As we receive more and more news through our social media feeds, our informal social circles become de facto editorial boards. In a group of about 20 mostly white young people at a recent lecture, all were familiar with an image of Omran Daqneesh, and about two-thirds had watched the video. Far fewer were familiar with Philando Castile, and only one had watched the video of his death. Both were featured prominently in traditional, edited media sites like newspapers and broadcast networks.
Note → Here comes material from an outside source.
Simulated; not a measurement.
{"formula": "LiZrP", "space_group": "I4/mmm", "property": "relaxed structure and formation energy", "method": {"name": "r²SCAN", "program": "dft", "known_error": "On compounds other than oxides and halides in our tests, it missed measured formation enthalpies by 0.06 eV per atom and volumes by 1.6% on average. Its competing phases and elements may have used any of our builds. Put on one zero, their energies agreed within 0.13 meV per atom in nine of ten, but about one magnetic run in fifty ended in another state."}, "notes": ["A learned potential took the relaxation's first steps, and DFT finished it. No distortion of lower symmetry was looked for, except any that an order of spins or orbitals brings, so the crystal may be unstable against one.", "The hull is built from a list of measured and predicted phases of these elements, in the same method. Most of those were relaxed by a learned potential and then loosely by DFT, which in a few left the potential's cell as it was.", "In our tests the cohesive energies of 22 transition metals missed by 0.4 eV per atom on average, and a compound carries its elements' errors in proportion.", "The states at the Fermi level are averaged over about 0.1 eV.", "Our list of phases has no other structure of this formula, so none was compared."], "values": {"formation_energy_eV_per_atom": -1.125, "energy_above_hull_meV_per_atom": 0, "cohesive_energy_eV_per_atom": 4.68, "band_gap_eV": 0.0, "states_at_fermi_level_per_eV_per_atom": 0.4, "unenhanced_sommerfeld_coefficient_mJ_per_K2_per_mol_of_atoms": 0.95, "density_g_per_cm3": 4.47, "volume_Å3_per_atom": 16.0, "magnetic_order": "none", "dimensions_of_bonding": 3, "is_polar": false, "nearest_neighbours_Å": {"Li–Li": 2.59, "Li–P": 2.61, "Zr–P": 2.68}, "neighbours": {"Li": "4 Li at 2.59 Å, 4 P at 2.61 Å and 4 Zr at 3.14 Å", "Zr": "5 P (4 at 2.68 and 1 at 2.72 Å), 4 Li at 3.14 Å and 8 Zr (4 at 3.30 and 4 at 3.67 Å)", "P": "4 Li at 2.61 Å and 5 Zr (4 at 2.68 and 1 at 2.72 Å)"}, "lowest_mixture_of_other_formulas": [{"formula": "Zr3P2", "space_group": "Pnma", "share_of_atoms": 0.556, "formation_energy_eV_per_atom": -1.387, "structure_is_by_analogy": true}, {"formula": "Li3P", "space_group": "P6_3/mmc", "share_of_atoms": 0.444, "formation_energy_eV_per_atom": -0.799, "structure_is_from": "the Materials Project"}], "energy_above_that_mixture_meV_per_atom": 0}, "structure": {"cell": {"a": 3.67, "c": 14.254}, "sites": [["Li", "4c", 0, 0.5, 0], ["Zr", "4e", 0, 0, 0.1786], ["P", "4e", 0, 0, 0.3695]], "relaxed_in": "r²SCAN", "before_relaxation": {"source": "a guess, made by putting other elements into another crystal's structure, and relaxing or resizing it with learned potentials", "space_group": "I4/mmm", "cell": {"a": 3.691, "c": 14.077}, "sites": [["Li", "4c", 0, 0.5, 0], ["Zr", "4e", 0, 0, 0.1765], ["P", "4e", 0, 0, 0.3672]]}}, "notes_on_the_results": {"notes": ["Through its 4 P, Li shares edges with 6 Li and 4 Zr, and corners with 12 Zr. Through its 5 P, Zr shares edges with 4 Li and 8 Zr, and corners with 12 Li and 4 Zr (Zr–P–Zr 150°).", "The formation energy is relative to bcc Li, ω-Zr (lower in r²SCAN than its usual form) and black P (measured enthalpies usually start from red P or else from white P, which lies higher).", "The relaxed crystal is itself among the listed phases, one built by analogy with a form of ZrTiAs.", "No lower state came from starting with parallel or opposed spins."]}, "run_times": {"relaxation_and_ground_state": ["The learned potential PET-MAD, first guess at the structure, which DFT may not use (6 atoms): 15 s on 4 vCPUs (Intel Xeon).", "r²SCAN single point, 12 runs: from 6 s (6 atoms, 392 k-points, light settings) to 20 s (12 atoms, 200 k-points, spin-polarised, light settings) on 4 vCPUs (Intel Xeon), summing to 2.4 min.", "r²SCAN relaxation (6 atoms, 400 k-points, 6 steps): 14 s on 4 vCPUs (Intel Xeon).", "r²SCAN single point with band energies (6 atoms, 512 k-points, bands at 223 k-points): 18 s on 4 vCPUs (Intel Xeon).", "Together these used 13 vCPU-minutes."]}}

We spend time in internet space even when we are out in the world rather than sitting at a computer. The smartphone was no small revolution. Through mobile phone networks, the internet’s reach expanded into just about all spaces and its depth into the capillary times of our lives. Notifications chime and buzz, calling us to turn to this space and attend to social networks constructed by its logic of choice. As a result, the internet writes over the physical geography in which we as embodied persons ostensibly dwell. We are free to choose to be elsewhere by simply glancing at our phones—and we do much more than glance. The very same day that Philando Castile was killed this summer saw the release of Pokémon Go, the augmented reality sensation that literally overwrites physical reality with an engrossing world of intriguing monsters and engaging competition. Parks and public spaces are now filled with people walking about literally viewing the world through smartphone screens.